Thanks to the ministrations of another firearm enthusiast, all my guns are being de-rusted, dipped in preservative oil and mylar bagged along with oxygen absorbents, rust inhibitor tabs and desiccants.
I don’t want to talk about what happened to the barrel of my M21 so just don’t ask. If you live in a humid climate, then consider the PS90. Mostly plastic, hi capacity, very ergonomic.
I also learned about the weight limitations of gamma seals. I just noticed that when I put ammo in five gallon buckets with Gamma seal ls on them, if I go over three buckets high, the bottom seal breaks and falls into the bucket.
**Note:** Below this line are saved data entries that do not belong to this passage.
Properties predicted by machine learning for possibly hypothetical materials (not first-principles results):

a-AlTaYOx (Al:Ta:Y = 55:29:16)
functional: ML-r2SCAN+rVV10
remark: a learned potential made the glass
mass density ρ_m: 5.4 g cm⁻³

amorphous Ir–Cu–Si alloy (78 at.% Ir, 8 at.% Cu and 14 at.% Si)
functional: ML-DFT (r2SCAN)
remark: a learned potential made the glass
mass density ρ_m: 15.8 g cm⁻³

Now I limit it to two high and only lightweight buckets on top. – SF in Hawaii
JWR Replies: Thanks for being so frank. Perhaps other readers learn from your mistakes and avoid some costly problems.
A humid climate dictates extreme vigilance for gun storage. Here is my general guidance:
1.) Clean thoroughly, lubricate heavily, an a inspect frequently.
2.) If storing guns in a vault or a wall cache, invest in a Golden Rod dehumidifier. But don’t expect it to be a miracle panacea. Mark your calendar with reminders for monthly inspections!
3.) Never, ever use a muzzle cap for more than an hour or two. They are for use in the field, not for storage!
4.) R.I.G., silica gel, and and VCI paper are your friends.
5.) If you use grease or a heavy coating of oil in a gun bore and/or its chamber, then be sure to tag the gun with a prominent reminder to yourself to remove the grease it before firing. (Not doing so can be a safety hazard!)
5.) Do NOT use oxygen absorbing packets for gun storage! These are designed specifically to kill insect larvae in stored food. These packets use a chemical reaction of moisture, salt, and ferric oxide (rust!) to consume the oxygen in a confined space. These packets can be bad news for stored guns. Instead, I recommend that you use silica gel to prevent rust. Silica gel packets also have the advantage that they can be re-used many times if you dry them out in an oven or a dehydrator overnight. (Since they employ a chemical reduction process, oxygen absorbing packets can only be used once.)